Task description:
According to the patch message on removing TMF commands from the list at LUN unlink, at what point in the se_cmd lifecycle are TMF commands currently removed from de_device.dev_tmf_list?

[v2] target: core: remove from tmr_list at lun unlink

Message ID	20210416092146.3201-1-d.bogdanov@yadro.com (mailing list archive)
State	New, archived
Headers	show Return-Path: <target-devel-owner@kernel.org> From: Dmitry Bogdanov <d.bogdanov@yadro.com> To: Martin Petersen <martin.petersen@oracle.com>, <target-devel@vger.kernel.org> CC: <linux-scsi@vger.kernel.org>, <linux@yadro.com>, Dmitry Bogdanov <d.bogdanov@yadro.com>, Roman Bolshakov <r.bolshakov@yadro.com> Subject: [PATCH v2] target: core: remove from tmr_list at lun unlink Date: Fri, 16 Apr 2021 12:21:46 +0300 Message-ID: <20210416092146.3201-1-d.bogdanov@yadro.com> MIME-Version: 1.0 Content-Transfer-Encoding: 8bit Content-Type: text/plain Precedence: bulk
Series	[v2] target: core: remove from tmr_list at lun unlink \| expand [v2] target: core: remove from tmr_list at lun unlink

Dmitry Bogdanov April 16, 2021, 9:21 a.m. UTC

Currently TMF commands are removed from de_device.dev_tmf_list at
the very end of se_cmd lifecycle. But se_lun unlinks from se_cmd
up on a command status (response) is queued in transport layer.
It means that LUN and backend device can be deleted meantime and at
the moment of repsonse completion a panic is occured:

target_tmr_work()

Source material:
Simulation summary

InGaZnO$_{4}$ quenched into the amorphous state at 270 K ps⁻¹, O atom (bonded to 3 Ga at 1.87 to 1.89 Å), pristine, quenched model 5 by DFT-r2SCAN (remark: such values missed their lab check; a learned potential made the glass) → ¹⁷O NMR quadrupolar coupling parameter C_Q 5.04 MHz, EFG asymmetry parameter η 0.36
amorphous In-Ga-Zn-O (In:Ga:Zn = 2:1:1), O atom (bonded to 2 In and 1 Ga at 1.82 to 2.17 Å) (the higher in coupling of 2 such), pristine, quenched model 5 by HSE06 on r2SCAN geometries (remark: such values missed their lab check; a learned potential made the glass) → ¹⁷O NMR quadrupolar coupling parameter C_Q 5.13 MHz
amorphous InZnO_x (In/Zn = 5/1), O atom (bonded to 4 In; 3.28 Å from the defect) at interstitial H (charge +1; as a hydroxyl; nearest metals In at 2.6 Å, In at 2.7 Å, In at 2.7 Å, In at 2.8 Å and In at 3.0 Å) by LAK on r2SCAN geometries (remark: such values missed their lab check; a learned potential made the glass) → ¹⁷O NMR quadrupolar coupling parameter C_Q 1.45 MHz
amorphous In-Ga-Zn-O (In:Ga:Zn = 3:1:2), O atom (of a hydroxyl; neighbours In at 2.17 Å (which has 6 O), In at 2.19 Å (5 O); H at 0.981 Å; 0.98 Å from the defect) at interstitial H (charge -1; as a hydroxyl; nearest metals In at 2.6 Å, In at 2.7 Å, In at 3.0 Å, In at 3.0 Å and In at 3.1 Å) by DFT-r2SCAN (remark: such values missed their lab check; a learned potential made the glass; the structure isn't a minimum in HSE06; it may ionize in a larger cell; metals trap two of the electrons, and in HSE06 such forms are almost never as stable as charge +1; includes a lasting rearrangement of the glass) → ¹⁷O NMR quadrupolar coupling parameter C_Q -5.70 MHz, EFG asymmetry parameter η 0.57
amorphous InGaO_x (In/Ga = 1/2), O atom (bonded to 1 In and 3 Ga at 1.95 to 2.15 Å), pristine, quenched model 1 by LAK on r2SCAN geometries (remark: such values missed their lab check; a learned potential made the glass) → ¹⁷O NMR quadrupolar coupling parameter C_Q -1.56 MHz
amorphous In-Ga oxide (In:Ga = 1:1), O atom (bonded to 1 In and 2 Ga; to 2 In and 2 Ga without the defect; 1.88 Å from the defect) at interstitial H (charge -1; as a hydroxyl; nearest metals In at 2.4 Å, In at 2.5 Å, Ga at 2.8 Å, In at 2.9 Å and In at 3.0 Å) by LAK on r2SCAN geometries (remark: such values missed their lab check; a learned potential made the glass; it may ionize in a larger cell; metals trap two of the electrons, and in HSE06 such forms are almost never as stable as charge +1; includes a lasting rearrangement of the glass) → ¹⁷O NMR quadrupolar coupling parameter C_Q -2.45 MHz
amorphous GaZnO_x (Ga/Zn = 5/1), O atom (bonded to 2 Ga and 1 Zn; 3.22 Å from the defect) at interstitial H (charge -1; as a hydroxyl; nearest metals Ga at 2.3 Å, Ga at 2.4 Å, Ga at 2.4 Å, Ga at 2.9 Å and Ga at 3.0 Å) by LAK on r2SCAN geometries (remark: such values missed their lab check; a learned potential made the glass; metals trap two of the electrons, and in HSE06 such forms are almost never as stable as charge +1) → ¹⁷O NMR quadrupolar coupling parameter C_Q 4.96 MHz
amorphous In-Zn oxide (In:Zn = 1:5), O atom (bonded to 1 In and 3 Zn; 2.34 Å from the defect) at interstitial H (charge -1; as a hydroxyl; nearest metals Zn at 2.4 Å, Zn at 2.5 Å, Zn at 2.5 Å, Zn at 2.5 Å and Zn at 2.6 Å) by HSE06 on r2SCAN geometries (remark: such values missed their lab check; a learned potential made the glass; it may ionize in a larger cell; metals trap two of the electrons, and in HSE06 such forms are almost never as stable as charge +1) → ¹⁷O NMR quadrupolar coupling parameter C_Q 2.43 MHz
amorphous Ga-Zn oxide (Ga:Zn = 2:1), O atom (bonded to 2 Ga and 1 Zn at 1.84 to 1.93 Å), defect-free, quenched sample 1 by r2SCAN with semicore states (remark: such values missed their lab check; a learned potential made the glass) → ¹⁷O NMR quadrupolar coupling parameter C_Q 5.41 MHz
amorphous In-Ga-Zn oxide (In:Ga:Zn = 2:1:3), O atom (bonded to 2 In, 1 Ga and 1 Zn; 3.40 Å from the defect) at an O vacancy holding one H (charge -1; as H on metal; the missing O was bonded to 2 In and 1 Zn; nearest metals Zn at 1.8 Å, In at 2.1 Å, In at 2.3 Å, In at 3.3 Å and In at 3.4 Å) by DFT-r2SCAN (remark: such values missed their lab check; a learned potential made the glass; metals trap two of the electrons, and in HSE06 such forms are almost never as stable as charge +1; includes a lasting rearrangement of the glass) → ¹⁷O NMR quadrupolar coupling parameter C_Q 3.99 MHz, EFG asymmetry parameter η 0.50
amorphous In-Ga oxide (In:Ga = 3:1), O atom (bonded to 3 In and 1 Ga; 3.87 Å from the defect) at an O vacancy holding two H (charge 0; as two H on metals; the missing O was bonded to 1 In and 2 Ga; nearest metals Ga at 1.9 Å, Ga at 2.0 Å, In at 2.3 Å, In at 3.2 Å and Ga at 3.2 Å) by DFT-r2SCAN (remark: such values missed their lab check; a learned potential made the glass) → ¹⁷O NMR quadrupolar coupling parameter C_Q -2.18 MHz, EFG asymmetry parameter η 0.84
amorphous In-Zn oxide (In:Zn = 1:1), O atom (bonded to 1 In and 3 Zn at 1.94 to 2.23 Å), defect-free, quenched sample 4 by r2SCAN with semicore states (remark: such values missed their lab check; a learned potential made the glass; the sign means little, as η is near 1) → ¹⁷O NMR quadrupolar coupling parameter C_Q 1.98 MHz
amorphous In-Ga-Zn oxide (In:Ga:Zn = 2:1:2), O atom (bonded to 1 In and 2 Zn; 3.01 Å from the defect) at an O vacancy holding one H (charge +1; as H on metal; the missing O was bonded to 2 In and 2 Zn; nearest metals In at 2.1 Å, In at 2.3 Å, Zn at 2.5 Å, Zn at 3.1 Å and In at 3.7 Å) by HSE06 on r2SCAN geometries (remark: such values missed their lab check; a learned potential made the glass) → ¹⁷O NMR quadrupolar coupling parameter C_Q 4.85 MHz
amorphous In-Ga-Zn oxide (In:Ga:Zn = 1:3:2), O atom (bonded to 1 In, 1 Ga and 1 Zn; 2.63 Å from the defect) at an O vacancy holding two H (charge +2; as one H on metal and a hydroxyl; the missing O was bonded to 1 In, 1 Ga and 2 Zn; nearest metals Ga at 1.7 Å, Zn at 2.1 Å, Zn at 2.3 Å, In at 2.8 Å and Ga at 3.5 Å) by HSE06 on r2SCAN geometries (remark: such values missed their lab check; a learned potential made the glass) → ¹⁷O NMR quadrupolar coupling parameter C_Q 5.40 MHz
amorphous In-Ga-Zn-O (In:Ga:Zn = 10:1:1), O atom (bonded to 4 In; 2.90 Å from the defect) at interstitial H (charge -1; as a hydroxyl; nearest metals In at 2.5 Å, In at 2.8 Å, In at 2.8 Å, Ga at 2.8 Å and Zn at 2.9 Å) by DFT-r2SCAN (remark: such values missed their lab check; a learned potential made the glass; it may ionize in a larger cell; metals trap two of the electrons, and in HSE06 such forms are almost never as stable as charge +1; includes a lasting rearrangement of the glass) → ¹⁷O NMR quadrupolar coupling parameter C_Q -2.68 MHz, EFG asymmetry parameter η 0.51
amorphous In-Ga-Zn-O (In:Ga:Zn = 2:3:1), O atom (bonded to 1 In and 2 Ga at 1.85 to 2.15 Å), pristine, quenched model 1 by LAK on r2SCAN geometries (remark: such values missed their lab check; a learned potential made the glass) → ¹⁷O NMR quadrupolar coupling parameter C_Q 4.51 MHz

DFT results

When cubic Cu in Fm-3m (at p = 4.5 GPa) is calculated with MEAM (force field), the V/N is 11 Å³/atom. Experiment gives Cu (Fm-3m) at ambient pressure a volume of 11.83 Å³/atom (diffraction). We ran r²SCAN on cubic Li2PtGa in F-43m and found that its V/N is 14 Å³/atom. In the lab, Li2PtGa (F-43m) shows a volume of 13.97 Å³/atom (diffraction). We ran MS2 on rock-salt SrTe in Fm-3m (at p = 0.5 GPa) and found that its V/N is 37 Å³/atom. When K2NiF4-type Ba2SnO4 is calculated with LDA, the V/N is 16 Å³/atom. Experimentally, it has a volume of 16.17 Å³/atom (diffraction). When CuAu-ordered In0.5Ga0.5P (ε_biax = +1% in the (001) plane) is calculated with AM05, the V/N is 23 Å³/atom. When Nb2SnC MAX phase is calculated with r²SCAN, the V/N is 16 Å³/atom. We ran PET-MAD-S 1.6 (machine-learned potential) on half-Heusler VFeSb (at p = 4 GPa) and found that its V/N is 15 Å³/atom. When rhombohedral AlBAs2 in R3m is calculated with GGA-PBEsol, the V/N is 18 Å³/atom. When zinc-blende BeSe (-1.5% uniaxial deformation along [111]) is calculated with GGA-PBEsol, the V/N is 17 Å³/atom. We ran LDA on cubic Rb2Se (ε_biax = +0.75% in the (001) plane) and found that its V/N is 40 Å³/atom. In experiments on unstrained Rb2Se (Fm-3m), the volume is 42.97 Å³/atom (diffraction). When BaSr3F8 in Pm-3m is calculated with PET-OMAD-S (machine-learned potential), the V/N is 17 Å³/atom. When Pt in Fm-3m (+1.5% uniaxial strain along [110]) is calculated with AM05+SOC, the V/N is 15 Å³/atom. Experimentally, unstrained Pt (Fm-3m) has a volume of 15.09 Å³/atom (diffraction). When NaNSiO in R3m is calculated with GGA-PBEsol, the V/N is 16 Å³/atom. We ran PET-OMat-S (machine-learned potential) on cubic CoCuAl2 in Fm-3m and found that its V/N is 12 Å³/atom. We ran GGA-PBEsol on antifluorite Na2Te (-1% uniaxial deformation along [001]) and found that its V/N is 32 Å³/atom. As measured, unstrained Na2Te (Fm-3m) has a volume of 32.42 Å³/atom (diffraction). We ran GGA-PBE on Mo2CSi in Pmm2 and found that its V/N is 13 Å³/atom. When tetragonal ordered K2Se0.5S0.5 in P4/mmm is calculated with LDA, the V/N is 33 Å³/atom. We ran MACE-MPA-0 (machine-learned potential) on AlHfCN in R3m and found that its V/N is 11 Å³/atom. When rocksaline MgMoN2 is calculated with PET-MAD-S 1.6 (machine-learned potential), the V/N is 10 Å³/atom. Measurements on it find a volume of 9.68 Å³/atom (298 K, diffraction). When alpha-Zr2N2S is calculated with PET-OMAD-S (machine-learned potential), the V/N is 14 Å³/atom. Experimentally, it has a volume of 14.43 Å³/atom (diffraction). We ran GGA-PBEsol on tetra-auricupride (AuCu) and found that its V/N is 14 Å³/atom. Experimentally, AuCu (P4/mmm) has a volume of 14.39 Å³/atom (diffraction). We ran rSCAN on zinc-blende ZnSe (+1% uniaxial deformation along [001]) and found that its V/N is 23 Å³/atom. Experiment gives unstrained ZnSe (F-43m) a volume of 22.55 Å³/atom (diffraction). We ran GGA-PBEsol on zinc-blende AlAs in F-43m (-2.4% uniaxial deformation along [110]) and found that its V/N is 23 Å³/atom. In experiments on unstrained AlAs (F-43m), the volume is 22.67 Å³/atom (diffraction). When zinc-blende BAs is calculated with LDA, the V/N is 13 Å³/atom. When BAs (F-43m) is measured, the volume is 13.63 Å³/atom (diffraction). When trigonal Ta2NbCN2 in P3m1 is calculated with GGA-PBEsol, the V/N is 11 Å³/atom. When rhombohedral CaCdC2O6 in R-3 is calculated with PBE+D3, the V/N is 12 Å³/atom. We ran GFN1-xTB (tight binding) on zinc-blende InP in F-43m (+3% uniaxial strain along [001]) and found that its V/N is 27 Å³/atom. In experiments on unstrained InP (F-43m), the volume is 25.41 Å³/atom (diffraction). We ran PET-OMAD-S (machine-learned potential) on tetragonal GaAl2SbAs2 in I-4m2 and found that its V/N is 25 Å³/atom. When B1 NaBr is calculated with rSCAN, the V/N is 26 Å³/atom. Experimentally, it has a volume of 26.64 Å³/atom (diffraction). When Ga3P2Sb in I-4m2 is calculated with r2SCAN+rVV10, the V/N is 23 Å³/atom. When cubic TiWRuAl in F-43m is calculated with GGA-PBE, the V/N is 15 Å³/atom. We ran GGA-PBEsol on hexagonal Ti in P6/mmm and found that its V/N is 16 Å³/atom. Experiment gives Ti (P63/mmc) a volume of 17.64 Å³/atom (diffraction).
Calculated properties

Experimentally, LiN3 (C2/m) has a = 5.627, b = 3.319, c = 4.979 Å (on the paper's own axes). PBE0 predicts that monoclinic LiN3 (space group C2/m) has a lattice constant a of 5.605 Å, a lattice constant b of 3.342 Å, a lattice constant c of 4.901 Å and a cell angle β of 106.67 degrees.
Experimentally, CaIrO3 (Cmcm) has a volume of 11.34 Å³/atom (diffraction). rVV10 gives post-perovskite CaIrO3 a volume of 11.7 Å³/atom.
LDA gives Nb2CAs MAX phase a volume of 13.8 Å³/atom.
When Au (Fm-3m) is measured, the volume is 16.96 Å³/atom (diffraction). MS2 predicts that Au has a volume of 16.9 Å³/atom.
As measured, SbSI (phase not stated) has a refractive index of 3.8 (single crystal, greatest principal value, typical value). LDA predicts that paraelectric SbSI (space group Pnma) (remark: of the electrons alone, at long wavelengths) has a refractive index of 3.48 and a birefringence of 0.864.
In experiments on NdIr2 (Fd-3m), a = 7.605 Å (C15 Cu2Mg type). r²SCAN predicts that C15 NdIr2 has a lattice constant a of 7.645 Å.
r2SCAN+D3 gives tetragonal BiCuOSe (space group P4/nmm) an elastic constant C33 of 111 GPa, an elastic constant C44 of 32.1 GPa and an elastic constant C66 of 47.6 GPa.
In experiments on ZrSiO4 (I41/amd), the volume is 10.95 Å³/atom (diffraction). vdW-DF3-opt2 gives tetragonal ZrSiO4 (space group I4_1/amd) a volume of 11.0 Å³/atom.
Measurements on NaBePO4 (P21/c) find a refractive index of 1.558 (beryllonite, at 589 nm, monoclinic mineral) and a size of the birefringence of 0.009 (beryllonite, single crystal, at 589 nm). revPBE gives beryllonite (NaBePO4) (space group P2_1/c) (remark: of the electrons alone, at long wavelengths) a refractive index of 1.57 and a birefringence of 0.00975.
As measured, Ni2P (P-62m) has a = 5.86, c = 3.37 Å (C22 type). r2SCAN0 predicts that Ni2P (space group P-62m) has a lattice constant a of 5.774 Å and a lattice constant c of 3.340 Å.
revPBE+D3 predicts that iron pyrite (FeS2) has a magnetic moment of 0.00 μB/atom.
HSE06 predicts that BaY2CuO5 (space group Pnma) (on the r2SCAN+D4 structure) (remark: on the structure from r²SCAN+D4) has an electronic permittivity of 4.19.
In the lab, MgAl2O4 (Fd-3m) shows a shear modulus of 108 GPa, a Young's modulus of 271 GPa (spinel, ceramic), a Poisson's ratio of 0.268 (cubic, polycrystal, 293 K), a C11 of 282.9 GPa (spinel, single crystal, MHz ultrasonics) and a C12 of 159.79 GPa (spinel, single crystal, 298 K, adiabatic, synthetic crystal, Brillouin scattering). MS2 gives normal spinel MgAl2O4 an isotropic shear modulus of 105 GPa, an isotropic Young's modulus of 268 GPa, an isotropic Poisson's ratio of 0.277, an elastic constant C11 of 281 GPa, an elastic constant C12 of 160 GPa and an elastic constant C13 of 160 GPa.
r²SCAN gives hexagonal perovskite Ba5Ta4O15 a cohesive energy of 6.84 eV per atom.
rev-vdW-DF2 predicts that antiferroelectric KCN has an isotropic shear modulus of 6.09 GPa, an isotropic Young's modulus of 16.4 GPa and an isotropic Poisson's ratio of 0.345.
RPBE gives rock-salt InTe (remark: the same as without the splitting, since it is a metal in RPBE) a highest phonon at Γ with LO-TO splitting of 68.1 cm⁻¹.
revPBE predicts that B1 LaS has an isotropic shear modulus of 38.2 GPa, an isotropic Young's modulus of 98.2 GPa, an isotropic Poisson's ratio of 0.284, an elastic constant C11 of 178 GPa, an elastic constant C12 of 24.7 GPa and an elastic constant C13 of 24.7 GPa.
Experimentally, LaFe4Sb12 (Im-3) has a = 9.148 Å (polycrystal, powder X-ray diffraction). rVV10 gives cubic LaFe4Sb12 (space group Im-3) a lattice constant a of 9.296 Å.
revPBE gives chalcopyrite CdGeAs2 (space group I-42d) a volume of 26.9 Å³/atom.
When CaGeO3 (Pnma) is measured, the volume is 10.32 Å³/atom (diffraction). BLYP predicts that CaGeO3 perovskite (space group Pnma) has a volume of 11.1 Å³/atom.
Experiment gives KZnF3 (Pm-3m) a bulk modulus of 77.6 GPa (from measured elastic constants). r²SCAN predicts that perovskite KZnF3 (space group Pm-3m) has a bulk modulus of 85 GPa.
In experiments on SnSe (Pnma), a = 11.502, b = 4.153, c = 4.443 Å (alpha-SnSe, GeS type, orthorhombic Pnma, Pnma setting, powder x-ray diffraction, on the paper's own axes). SCAN predicts that α-SnSe has a lattice constant a of 11.570 Å, a lattice constant b of 4.106 Å and a lattice constant c of 4.698 Å.
In the lab, Ta2Al (P42/mnm) shows a formation enthalpy of -34.2 kJ/mol (298 K, Knudsen effusion mass spectrometry). B3LYP gives sigma-Ta2Al (space group P42/mnm) a formation energy of -0.32 eV/atom.
LDA gives Mn5Si3O12 (space group Ia-3d) a formation energy of -2.16 eV/atom.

Result:
At the very end of the se_cmd lifecycle.